Manal Jarrar talks like she’s eating. She savors each word like tiny morsels while her expressive hands portray them. Stirring the pot and whipping sentences together, she talks like she’s cooking too.

I lift a cup of steaming hot chai to my mouth and the tall brunette’s eyes widen. She raises her chin in anticipation and responds to what can only be my expression. “See I didn’t want to say,” she exclaims. “It’s just there.”  “It” being the proof of her passion, which was once more of a guilty pleasure.

As a child growing up in Israel, Jarrar saw both worlds in her Palestinian family. She describes the handmade oven where her grandmother would bake bread and where country days were the color of the thick honey and homemade olive oil. But it was the juxtaposition of her mother’s “modern” family that put her passion for cooking aside.

“My father’s mother would cut the onion and for some reason I despise this large woman with the smell of the onion—maybe deny who I am.  So I decided I want to be a ballerina.” It’s why Jarrar took ballet classes her entire life, and continued them after moving with her husband to the U.S. where he was to study computer science.

In the details that likely go overlooked, the atmosphere at her cafe pays tribute to that story. Drapes hang low on what looks like a barre, perhaps the same height as the one where Jarrar first stretched her slippered feet. One position in particular would inspire the cafe’s namesake: Arabesque. Like the graceful script the Arabic word is written in on the cafe’s awning, it describes a ballet position that flutters from the crown of the head and strengthens through the extended leg.

“You know,” she says of dance and food, “I compete with myself.” I set the  chai tea back onto its porcelain and Jarrar seizes the opportunity to give an example: “It took me six months to do this. I added a little bit of this here, this there. I became great, you know? I mean I became great as a mother and as a cook.”

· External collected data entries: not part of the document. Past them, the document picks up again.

Simulation summary

aqueous cleavage of the B-O bond of [B(OH)F2-OSiH3]⁻ (a cluster model of borosilicate glass) by water (helped by H3PO4), 3 extra explicit H2O, [etchant] = 1 M, dissociative mechanism / B3LYP-D4/C-PCM (remark: this method missed its lab check) / Gibbs free energy rise ΔG (25 °C, between the two barrier-defining points of ωB97M-V): 60.4 kJ/mol
Si–O bond cleavage in SiH(OH)2–OSiH3 (HSQ cluster model) by HF2⁻ in aqueous solution, with 3 extra explicit water molecules and 1 M etchant, via an associative route / B3LYP-D4/C-PCM (remark: this method missed its lab check) / Gibbs free energy rise ΔG (25 °C, between the two barrier-defining points of ωB97M-V): 48.5 kJ/mol
aqueous oxidation of the Si-Si bond of Si(OSiH3)3-SiH3 (a cluster model of silicon under its native oxide) by H2O2, etchant conc. 1 M, single-step oxidation, 3 added explicit H₂O / B3LYP-D4/C-PCM (remark: this method missed its lab check) / Gibbs free energy rise ΔG (25 °C, between the two barrier-defining points of ωB97M-V): 103.7 kJ/mol
aqueous cleavage of the Si-H bond of Si(SiH3)(NH2)(OH)-H (a cluster model of silicon with nitrogen) by OH⁻, with 3 extra explicit water molecules and 1 M etchant, via an associative route / B3LYP-D4/C-PCM (remark: this method missed its lab check) / Gibbs free energy rise ΔG (25 °C, between the two barrier-defining points of ωB97M-V): 55.8 kJ/mol
aqueous-phase Al–O bond scission in the Al2O3 cluster model Al(OH)2(H2O)-OAl(OH)2(H2O) by CH3COOH, 1 M etchant, 3 more waters treated explicitly, bond from the metal to the incoming group forms first / B3LYP-D4/C-PCM (remark: this method missed its lab check; the metal has fewer neighbors than in many solids, so may react far more easily than its film; the metal may hold too few waters; ωB97M-V's barriers on metals are below measured ones; forms with a further bridge, which can be much lower, were left out) / Gibbs free energy rise ΔG (25 °C, between the two barrier-defining points of ωB97M-V): 47.1 kJ/mol
aqueous oxidation of the Si-H bond of Si(SiH3)(PH2)(OH)-H (a cluster model of silicon with phosphorus) by HO2⁻, multistep oxidation in 1 M etchant with 3 extra explicit solvent waters / B3LYP-D4/C-PCM (remark: this method missed its lab check) / Gibbs free energy rise ΔG (25 °C, between the two barrier-defining points of ωB97M-V): 54.9 kJ/mol
acidic hydrolysis of Si(OH)3-F with H3O⁺ in aqueous solution (Si–F bond scission), with 3 extra explicit water molecules and 1 M etchant, via an associative route / B3LYP-D4/C-PCM (remark: this method missed its lab check; probably too high, as the hydronium must stay beside the bond) / Gibbs free energy rise ΔG (25 °C, between the two barrier-defining points of ωB97M-V): 94.2 kJ/mol
H2SO4-induced splitting of Al(OH)2(H2O)-OAl(OH)2(H2O) (Al2O3 model cluster) at its Al–O bond under aqueous conditions, with 3 extra waters treated explicitly, 1 mol L⁻¹ preassembled etchant, metal first coordinates the incoming group / B3LYP-D4/C-PCM (remark: this method missed its lab check; the metal has fewer neighbors than in many solids, so may react far more easily than its film; the metal may hold too few waters; ωB97M-V's barriers on metals are below measured ones; forms with a further bridge, which can be much lower, were left out) / Gibbs free energy rise ΔG (25 °C, between the two barrier-defining points of ωB97M-V): 63.2 kJ/mol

DFT results

[DFT-LDA] alpha-silicon nitride, substitutional oxygen impurity at the nitrogen site (site 2 of 4), 1/16 substitution: theoretical maximum bandgap in the neighbourhood of the Fermi energy = 4.554 eV, theoretical energy gap between occupied and unoccupied states = 0.000 eV [measured: undoped Si3N4 (P31c): optical gap = 5.6 eV (powder, diffuse reflectance edge)]
[DFT (PBE)] InAl5 [C2/m], (010) surface, 4.5 Å film: mean nearest-neighbour distance = 2.946 Å, film thickness (nucleus to nucleus) = 3.002 Å, minimum nearest-neighbour distance = 2.945 Å
[DFT (PBE)] C (carbon) [R3̄], (101̄1) surface, H-terminated 7.1 Å slab: conduction band minimum below the vacuum level = 0.4 eV
[r2SCAN meta-GGA] Ba₂IrO₄(001) surface [I4/mmm], film thickness 13.1 Å (remark: doubtful: it includes the strain energy of another functional's geometry): surface energy per unit area = 0.4 J/m^2
[DFT (PBE)] YSi₂TaO₈ [I4̄m2], neutral tantalum-on-silicon antisite (site 2 of 2), cell size N_atoms = 36: total magnetization of the cell = 1 μB, largest atomic spin magnetic moment = 0.225 μB
[DFT-LDA] alpha-titanium(0001) surface, film thickness 4.6 Å (remark: doubtful: it includes the strain energy of another functional's geometry): surface energy per unit area = 2.0 J/m^2 [measured: Ti (P63/mmc): mean surface energy = 1.7 J/m²]
[PBE+D4] InGa₃S₄ [P3m1]: theoretical maximum bandgap in the neighbourhood of the Fermi energy = 1.138 eV, theoretical energy gap between occupied and unoccupied states = 1.138 eV
[r²SCAN+rVV10] antifluorite Mg2Sn [Fm-3m], (111) surface, 11.8 Å film: conduction band minimum below the vacuum level = 3.1 eV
First-principles data

r²SCAN+D3(BJ) predicts that HfPtSSe3 (P3m1) (remark: without LO-TO splitting) has a highest zone-center phonon frequency of 308 cm⁻¹.
r2SCAN gives ZnHfO3 (R-3) (remark: without LO-TO splitting) a highest zone-center phonon frequency of 670 cm⁻¹.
r2SCAN meta-GGA predicts that HfTaN3 in Pnma has a formation energy of -1.47 eV per atom.
r2SCAN meta-GGA gives LaAuPb3 in I4mm, no. 107 a formation energy of -0.28 eV per atom.
r2SCAN+U+rVV10 predicts that Tl2Ti5O11 in P21/m, no. 11 has a formation energy of -2.85 eV per atom.
r2SCAN+rVV10 predicts that Sb7Te in R-3m has a formation energy of 0.03 eV per atom.
r2SCAN meta-GGA predicts that neodymium dioxycarbonate in Cmcm, no. 63 has a formation energy of -2.97 eV per atom.
r2SCAN meta-GGA predicts that Zr2Si2AsTe in P4mm, no. 99 has a formation energy of -0.84 eV per atom.
r2SCAN meta-GGA predicts that Pd3Sn2S2 in R-3m, no. 166 has a formation energy of -0.43 eV per atom.
HSE06 hybrid DFT gives Mg4InSbTe4 in Imm2, no. 44 a formation energy of -0.83 eV per atom.
Experimentally, MgF2 (P42/mnm) has a formation enthalpy of -1124.2 kJ/mol (298 K). r2SCAN meta-GGA predicts that magnesium fluoride in P-31m, no. 162 has a formation energy of -3.79 eV per atom.
r2SCAN+U gives NbW2O8 in P212121 a formation energy of -2.41 eV per atom.
DFT-LDA predicts that V4Pd2C3 in C2/m, no. 12 has a formation energy of -0.52 eV per atom.
r2SCAN+rVV10 gives KNa5As2 in Immm, no. 71 a formation energy of -0.47 eV per atom.
r2SCAN meta-GGA predicts that Sc13N15 in I4mm has a formation energy of -1.97 eV per atom.
r2SCAN meta-GGA predicts that Pb3CdRu4O14 in C2, no. 5 has a formation energy of -1.20 eV per atom.
r2SCAN+rVV10 predicts that BaAg in Cmcm, no. 63 has a formation energy of -0.23 eV per atom.
r2SCAN meta-GGA predicts that InMo2O4 in P-1, no. 2 has a formation energy of -1.74 eV per atom.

Calculated properties

## orthorhombic copper germanium selenide (Imm2), Cl at the Se position (next to 3 Cu and 1 Ge), substitution level 1/15
SG4 results
density of states within about 0.4 eV of the Fermi level: 0.291 states/eV per atom

## InGa5Al2N4P4 (P1)
DFT (r2SCAN) results
volume: 15.8 Å³/atom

Computed values

When the 119Sn Mössbauer effect in Mg-Pt-Sn compound Mg$_3$Pt$_4$Sn [I4/mmm] is calculated with r²SCAN, the isomer shift (IS) at the Sn site relative to CaSnO$_3$ or SnO$_2$ is 1.37 mm/s and the ΔE$_Q$(Sn) is -0.01 mm/s.

We ran r²SCAN on strontium lanthanum rhodium oxide (SrLaRhO$_4$) [I4mm] and found that its mean atomic volume is 13.9 A^3/atom.

We ran r2SCAN with spin–orbit coupling on Sr$_3$H$_5$F [Cmcm] and found that its electronic band gap at the r2SCAN+SOC level is 1.96 eV.

We ran r2SCAN+U on Ce$_2$TeF$_4$ [R$\bar{3}$m] and found that its valence-band hole effective mass within the ab plane is 0.61 m_e.

We ran r2SCAN+rVV10 on PbSnCl6 [R-3] and found that its formation energy per atom is -1.28 eV atom⁻¹.

When the Sr-Rh-Zn compound SrRhZn$_3$ [P4/nmm] is calculated with r²SCAN, the 4d orbital population per Rh atom (occupied states) is 8.9, the rhodium 4d band centre (filled states only, Fermi level at zero) is -2.24 eV, the 3d orbital population per Zn atom (occupied states) is 10 and the zinc 3d band centre (filled states only, Fermi level at zero) is -7.21 eV.

We ran HSE06 on CsHg2MnCl8 [P-1] and found that its computed E$_g$ (direct) is 2.64 eV and its computed SOC-corrected band gap is 2.55 eV.

We ran r2SCAN+rVV10 on C15H13BrN2O [P21] and found that its splitting of the top two valence bands is 0.00 eV.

Computed values

1. Si–Si oxidation by ClO⁻(aq) in silicon modeled as the Si(OH)₃-SiH₃ cluster, 3 further explicit waters, etchant at 1 mol/L, one-step oxidation: ωB97M-V/C-PCM//B3LYP-D4 (remark: this method missed its lab check; the change with temperature is unreliable) base-10 logarithm of the per-bond Eyring rate in s⁻¹ at 80 °C and an etchant concentration of 1 mol L⁻¹ 6.1
2. wet-chemical oxidation of the Si-H bond in SiH₃-H with an aqueous H₂O₂ solution, 3 further explicit waters, etchant at 1 mol/L, one-step oxidation: ωB97M-V/C-PCM//B3LYP-D4 (remark: this method missed its lab check; the change with temperature is unreliable) base-10 logarithm of the per-bond Eyring rate in s⁻¹ at 80 °C and an etchant concentration of 1 mol L⁻¹ -9.5
3. the aqueous cleavage of the Si-O bond of SiF3-OSO2OH (a cluster model of SiO2 in sulfuric acid) by OH⁻, 3 further explicit waters, etchant at 1 mol/L, associative path: LC-ωPBE-D3(BJ)/SMD//B3LYP-D4 (remark: this method missed its lab check; the change with temperature is unreliable) base-10 logarithm of the per-bond Eyring rate in s⁻¹ at 80 °C and an etchant concentration of 1 mol L⁻¹ 9.2
4. cleavage of the Hf–O bond of the hafnium silicate cluster model Hf(OH)₃-OSi(OH)₃ by HF₂⁻ in water, 3 further explicit waters, etchant at 1 mol/L, a path on which the metal first binds the new group: ωB97M-V/C-PCM//B3LYP-D4 (remark: this method missed its lab check; the change with temperature is unreliable; rough, as its top isn't a saddle; the metal has fewer neighbors than in many solids, so may react far more easily than its film; the metal may hold too few waters; ωB97M-V's barriers on metals are below measured ones; forms with a further bridge, which can be much lower, were left out) base-10 logarithm of the per-bond Eyring rate in s⁻¹ at 80 °C and an etchant concentration of 1 mol L⁻¹ 0.9
5. H₂O₂-mediated oxidation of the SiGe model compound GeH(SiH₃)F–H at the Ge–H bond in water, 3 further explicit waters, etchant at 1 mol/L, multistep oxidation: r2SCAN-D4/SMD//B3LYP-D4 (remark: this method missed its lab check; the change with temperature is unreliable; ωB97M-V's barriers for Ge and SiGe are far above those from measured etch rates) base-10 logarithm of the per-bond Eyring rate in s⁻¹ at 80 °C and an etchant concentration of 1 mol L⁻¹ -2.8
6. the aqueous cleavage of the Si-O bond of Si(OH)2F-OSi(OH)3 (a cluster model of SiO2) by NH3, 3 further explicit waters, etchant at 1 mol/L, associative path: LC-ωPBE-D3(BJ)/SMD//B3LYP-D4 (remark: this method missed its lab check; the change with temperature is unreliable) base-10 logarithm of the per-bond Eyring rate in s⁻¹ at 80 °C and an etchant concentration of 1 mol L⁻¹ -1.4
7. the aqueous cleavage of the Si-O bond of Si(CH2SiH3)(OH)2-OSiH3 (a cluster model of a low-k film or a silane's monolayer) by F⁻, 3 further explicit waters, etchant at 1 mol/L, associative path: r2SCAN-D4/SMD//B3LYP-D4 (remark: this method missed its lab check; the change with temperature is unreliable) base-10 logarithm of the per-bond Eyring rate in s⁻¹ at 80 °C and an etchant concentration of 1 mol L⁻¹ 2.5
8. the aqueous cleavage of the Ga-O bond of Ga(OH)2(H2O)-OSn(OH)3 (a cluster model of an oxide of In, Ga, Zn or Sn, such as IGZO or ITO) by oxalic acid, 3 further explicit waters, etchant at 1 mol/L, a path on which the metal first binds the new group: r2SCAN-D4/SMD//B3LYP-D4 (remark: this method missed its lab check; the change with temperature is unreliable; the metal has fewer neighbors than in many solids, so may react far more easily than its film; the metal may hold too few waters; ωB97M-V's barriers on metals are below measured ones; forms with a further bridge, which can be much lower, were left out) base-10 logarithm of the per-bond Eyring rate in s⁻¹ at 80 °C and an etchant concentration of 1 mol L⁻¹ 3.2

The two are the same for the mother of three. It was perfecting her children’s lunches that got her cooking noticed in the first place. After trying Jarrar’s food at school, a fellow parent asked if she would be her personal chef. “At that time I wasn’t ready to open my cafe restaurant. Then one day I said, ‘You know, I think I’m going to do it, to take a risk.’ And you know I’m scared, but I don’t really have psychological fears. I don’t really have experience with it, so I just went.”

The result is a small cafe serving Mediterranean cuisine where crispy baklava melts into saturated layers of honey-sweet phyllo, complemented perfectly by a cup of spicy chai. It’s where the menu features local favorites like chicken shwarma and hummus, and where food is yet another form of artistic expression. For Jarrar, who waves away an imaginary dish as she says “that if I eat something and I don’t feel nothing, I just don’t eat it anymore,” that expression comes from a woman who has a flare for the dramatic but who also knows when to give up the spotlight. And she does on occasion—but only for the food.